This review is spoiler-free.
Far from his previous inspirational period dramas about race and class, Tate Taylor’s latest directorial adaptation The Girl on the Train is a dark psychological thriller about the tightly intertwined lives of three suburban women. Emily Blunt takes the lead, thriving in her role as alcoholic divorcee Rachel, a woman who spends her daily commutes imagining the lives of people she sees out the window as her train roars by. She is especially fascinated by young blonde woman and her partner, and imagines a perfect life for them that she wishes she had herself.
On one particular commute Rachel is witness to an unusual turn of events involving the young blonde woman.
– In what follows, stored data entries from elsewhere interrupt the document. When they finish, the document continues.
First-principles data

| crystal | symmetry | method | principal EFG component V_zz at the Ga site [×10²¹ V/m²] | (V_xx − V_yy)/V_zz at the Ga site | Ga quadrupolar coupling constant C_Q (absolute value) [MHz] | highest pure quadrupole resonance frequency of gallium [MHz] |
|---|---|---|---|---|---|---|
| La5Co5Ga | Cmcm | r²SCAN | 9.43 | 0.98 | 39.0 | 22.4 |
Crystal, System, Theory, Remark, Result
gas-phase reaction Si(NMe2)3(OSiMe3) → Si(NMe2)3 + OSiMe3, -, a collision-limit estimate on CCSD(T)//PBE0-D3(BJ), not checked against measurements, log10 of an upper bound on the high-pressure rate constant in s⁻¹ (200 °C) -44.7; log10 of an upper bound on the high-pressure rate constant in s⁻¹ (300 °C) -33.2; log10 of an upper bound on the high-pressure rate constant in s⁻¹ (400 °C) -25.1
gas-phase reaction [WF5]2 → 2 WF5, -, a collision-limit estimate on PBE0-D3(BJ), not checked against measurements; a ground state's spin is unsure, log10 of an upper bound on the high-pressure rate constant in s⁻¹ (200 °C) 6.5; log10 of an upper bound on the high-pressure rate constant in s⁻¹ (300 °C) 8.9; log10 of an upper bound on the high-pressure rate constant in s⁻¹ (400 °C) 10.5
gas-phase reaction Ga(CH2tBu)Cl2 → GaCl2 + CH2tBu, -, a collision-limit estimate on r2SCAN-D4//PBE0-D3(BJ), not checked against measurements, log10 of an upper bound on the high-pressure rate constant in s⁻¹ (200 °C) -10.9; log10 of an upper bound on the high-pressure rate constant in s⁻¹ (300 °C) -5.5; log10 of an upper bound on the high-pressure rate constant in s⁻¹ (400 °C) -1.6
gas-phase reaction MgCp2(NHMe2) → MgCp2 + HNMe2, -, a collision-limit estimate on ωB97M(2)//PBE0-D3(BJ), not checked against measurements, log10 of an upper bound on the high-pressure rate constant in s⁻¹ (200 °C) 12.2
gas-phase reaction TiCp2(OtBu)2 → TiCp2(OtBu) + OtBu, -, a collision-limit estimate on ωB97M(2)//PBE0-D3(BJ), not checked against measurements, log10 of an upper bound on the high-pressure rate constant in s⁻¹ (200 °C) -10.6; log10 of an upper bound on the high-pressure rate constant in s⁻¹ (300 °C) -5.2; log10 of an upper bound on the high-pressure rate constant in s⁻¹ (400 °C) -1.3
gas-phase reaction [LaMe3]2 → 2 LaMe3, -, a collision-limit estimate on PBE0-D3(BJ), not checked against measurements, log10 of an upper bound on the high-pressure rate constant in s⁻¹ (200 °C) -5.2; log10 of an upper bound on the high-pressure rate constant in s⁻¹ (300 °C) -1.0; log10 of an upper bound on the high-pressure rate constant in s⁻¹ (400 °C) 1.9
gas-phase reaction ZrCl3(NSi2H6) → ZrCl3 + NSi2H6, NSi2H6: disilylamido, a collision-limit estimate on PBE0-D3(BJ), not checked against measurements, log10 of an upper bound on the high-pressure rate constant in s⁻¹ (200 °C) -29.0; log10 of an upper bound on the high-pressure rate constant in s⁻¹ (300 °C) -20.5; log10 of an upper bound on the high-pressure rate constant in s⁻¹ (400 °C) -14.6
gas-phase reaction ZrCl3(StBu) → ZrCl3 + StBu, -, a collision-limit estimate on CCSD(T)//PBE0-D3(BJ), not checked against measurements, log10 of an upper bound on the high-pressure rate constant in s⁻¹ (200 °C) -19.9; log10 of an upper bound on the high-pressure rate constant in s⁻¹ (300 °C) -13.1; log10 of an upper bound on the high-pressure rate constant in s⁻¹ (400 °C) -8.3
the gas-phase reaction Si(NMe2)(OiPr)3 → Si(OiPr)3 + NMe2, -, a collision-limit estimate on r2SCAN-D4//PBE0-D3(BJ), not checked against measurements, log10 of an upper bound on the high-pressure rate constant in s⁻¹ (200 °C) -22.8; log10 of an upper bound on the high-pressure rate constant in s⁻¹ (300 °C) -15.2; log10 of an upper bound on the high-pressure rate constant in s⁻¹ (400 °C) -9.9
the gas-phase reaction ZnCl(Me-amd) → Zn(Me-amd) + Cl, "Me-amd: N,N'-dimethylacetamidinato", a collision-limit estimate on ωB97M-V//PBE0-D3(BJ), not checked against measurements, log10 of an upper bound on the high-pressure rate constant in s⁻¹ (200 °C) -33.5; log10 of an upper bound on the high-pressure rate constant in s⁻¹ (300 °C) -24.7; log10 of an upper bound on the high-pressure rate constant in s⁻¹ (400 °C) -18.5
gas-phase reaction [ZnH(OiPr)]2 → 2 ZnH(OiPr), -, a collision-limit estimate on ωB97M-V//PBE0-D3(BJ), not checked against measurements, log10 of an upper bound on the high-pressure rate constant in s⁻¹ (200 °C) 0.2; log10 of an upper bound on the high-pressure rate constant in s⁻¹ (300 °C) 3.4; log10 of an upper bound on the high-pressure rate constant in s⁻¹ (400 °C) 5.7
gas-phase reaction BCl2(hfac) → BCl2 + hfac, hfac: hexafluoroacetylacetonato, a collision-limit estimate on ωB97M(2)//PBE0-D3(BJ), not checked against measurements, log10 of an upper bound on the high-pressure rate constant in s⁻¹ (200 °C) -38.4; log10 of an upper bound on the high-pressure rate constant in s⁻¹ (300 °C) -28.0; log10 of an upper bound on the high-pressure rate constant in s⁻¹ (400 °C) -20.7
gas-phase reaction InMe2Cl → InMeCl + Me, -, a collision-limit estimate on ωB97M(2)//PBE0-D3(BJ), not checked against measurements, log10 of an upper bound on the high-pressure rate constant in s⁻¹ (200 °C) -11.2; log10 of an upper bound on the high-pressure rate constant in s⁻¹ (300 °C) -6.0; log10 of an upper bound on the high-pressure rate constant in s⁻¹ (400 °C) -2.4
the gas-phase reaction TaCl4(OH) → TaCl4 + OH, -, a collision-limit estimate on ωB97M-V//PBE0-D3(BJ), not checked against measurements, log10 of an upper bound on the high-pressure rate constant in s⁻¹ (200 °C) -27.4; log10 of an upper bound on the high-pressure rate constant in s⁻¹ (300 °C) -19.6; log10 of an upper bound on the high-pressure rate constant in s⁻¹ (400 °C) -14.0
gas-phase reaction Ti(NMe2)3(iPr-amd) → Ti(NMe2)3 + iPr-amd, "iPr-amd: N,N'-diisopropylacetamidinato", a collision-limit estimate on r2SCAN-D4//PBE0-D3(BJ), not checked against measurements, log10 of an upper bound on the high-pressure rate constant in s⁻¹ (200 °C) -19.3; log10 of an upper bound on the high-pressure rate constant in s⁻¹ (300 °C) -12.2; log10 of an upper bound on the high-pressure rate constant in s⁻¹ (400 °C) -7.2
gas-phase reaction BCpCl2 → BCpCl + Cl, -, a collision-limit estimate on PBE0-D3(BJ), not checked against measurements, log10 of an upper bound on the high-pressure rate constant in s⁻¹ (200 °C) -34.8; log10 of an upper bound on the high-pressure rate constant in s⁻¹ (300 °C) -25.8; log10 of an upper bound on the high-pressure rate constant in s⁻¹ (400 °C) -19.4
gas-phase reaction SiEt(NMe2)3 → SiEt(NMe2)2 + NMe2, -, a collision-limit estimate on ωB97M-V//PBE0-D3(BJ), not checked against measurements, log10 of an upper bound on the high-pressure rate constant in s⁻¹ (200 °C) -25.2; log10 of an upper bound on the high-pressure rate constant in s⁻¹ (300 °C) -17.2; log10 of an upper bound on the high-pressure rate constant in s⁻¹ (400 °C) -11.7
gas-phase reaction InCl3(NMe3) → InCl3 + NMe3, -, a collision-limit estimate on CCSD(T)//PBE0-D3(BJ), not checked against measurements, log10 of an upper bound on the high-pressure rate constant in s⁻¹ (200 °C) 1.4; log10 of an upper bound on the high-pressure rate constant in s⁻¹ (300 °C) 4.4; log10 of an upper bound on the high-pressure rate constant in s⁻¹ (400 °C) 6.5
the gas-phase reaction InBr3(AsH3) → InBr3 + AsH3, -, a collision-limit estimate on CCSD(T)//PBE0-D3(BJ), not checked against measurements, log10 of an upper bound on the high-pressure rate constant in s⁻¹ (200 °C) 11.5; log10 of an upper bound on the high-pressure rate constant in s⁻¹ (300 °C) 12.4; log10 of an upper bound on the high-pressure rate constant in s⁻¹ (400 °C) 13.1
gas-phase reaction MoF5(hmds) → MoF5 + hmds, hmds: bis(trimethylsilyl)amido, a collision-limit estimate on ωB97M-V//PBE0-D3(BJ), "not checked against measurements; unsure, as CCSD(T) disagrees", log10 of an upper bound on the high-pressure rate constant in s⁻¹ (200 °C) -2.8; log10 of an upper bound on the high-pressure rate constant in s⁻¹ (300 °C) 1.5; log10 of an upper bound on the high-pressure rate constant in s⁻¹ (400 °C) 4.5
gas-phase reaction Fe(mmp)2 → Fe(mmp) + mmp, mmp: 1-methoxy-2-methyl-2-propoxo, a collision-limit estimate on ωB97M-V//PBE0-D3(BJ), not checked against measurements, log10 of an upper bound on the high-pressure rate constant in s⁻¹ (200 °C) -30.0; log10 of an upper bound on the high-pressure rate constant in s⁻¹ (300 °C) -21.1; log10 of an upper bound on the high-pressure rate constant in s⁻¹ (400 °C) -14.8
gas-phase reaction Co(C2Me2)(CO)2(NO) → Co(C2Me2)(CO)(NO) + CO, C2Me2: 2-butyne, a collision-limit estimate on ωB97M(2)//PBE0-D3(BJ), not checked against measurements; the functionals disagree widely, log10 of an upper bound on the high-pressure rate constant in s⁻¹ (200 °C) 4.2; log10 of an upper bound on the high-pressure rate constant in s⁻¹ (300 °C) 6.4; log10 of an upper bound on the high-pressure rate constant in s⁻¹ (400 °C) 8.0
gas-phase reaction BaH2 → BaH + H, -, a collision-limit estimate on PBE0-D3(BJ), not checked against measurements, log10 of an upper bound on the high-pressure rate constant in s⁻¹ (200 °C) -10.0; log10 of an upper bound on the high-pressure rate constant in s⁻¹ (300 °C) -5.6; log10 of an upper bound on the high-pressure rate constant in s⁻¹ (400 °C) -2.5
gas-phase reaction Rh(acac)(chd) → Rh(chd) + acac, "acac: acetylacetonato, chd: 1,3-cyclohexadiene", a collision-limit estimate on ωB97M(2)//PBE0-D3(BJ), not checked against measurements; a structure keeps a stray imaginary mode, log10 of an upper bound on the high-pressure rate constant in s⁻¹ (200 °C) -30.0; log10 of an upper bound on the high-pressure rate constant in s⁻¹ (300 °C) -21.0; log10 of an upper bound on the high-pressure rate constant in s⁻¹ (400 °C) -14.6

Allowing her overactive imagination and intense obsessions to get the better of her, Rachel winds up in the middle of a twisted mystery and discovers she may be the one responsible for a dark crime.
The Girl on the Train takes its visual cues from its title. The cinematography is composed of brief glimpses and faces on the edges of frames, leaving the viewer often wanting a shot to linger just a little longer. The scenery, like the interior of the train, is dim and drab, awash with moody oranges and shades of blue. Most memorable are the tunnels, train carriages, thick forests and tiny bathrooms, all of which make Rachel’s world vaguely claustrophobic .
Erin Cressida Wilson’s screenplay divides the film into three perspectives, one for each leading woman: Blunt’s Rachel, Rebecca Ferguson’s Anna — the new wife to Rachel’s ex — and Haley Bennet’s Megan, the young blonde Rachel is fascinated by. Allison Janney and Justin Theroux round out the cast in memorable supporting roles.
Although the script is clean and clear, at times it dips so far into melodrama it becomes a soap, faintly echoing Fifty Shades of Grey instead of the masterful predecessor Gone Girl it seems to want to imitate.
Emily Blunt works wonders with what little material she has to handle; Rachel spends the majority of her screen time so heavily inebriated that at times Blunt is forced into a performance that is more physical than verbal. So much of the dialogue is voice-over or monologue that the best scenes feel more like a stage play than a film.
Initial speculations about The Girl on the Train and the casting of Emily Blunt made it seem like Blunt and her inevitably excellent performance would be a shoo-in for Oscars Season, but the film as a whole fails to reach the bar that Blunt is more than capable of setting. After her strong performance in last year’s Sicario, Blunt has more than proved her ability as a leading actor. Unfortunately The Girl on the Train hands much of the development to secondary character Megan instead. As captivating as Haley Bennet is, she is hardly capable of stealing the show from Blunt, leaving the viewer wanting more for Blunt’s part and almost resenting the talented Bennet for how much time her story takes up.
Despite a soapy, sexed-up plot and a slightly predictable twist, the film manages to succeed in making its audience just as darkly fascinated in the lives of others as its leading character. The Girl on the Train is all about perspective, reminding us that a glimpse into someone’s life doesn’t necessarily mean we have the whole picture.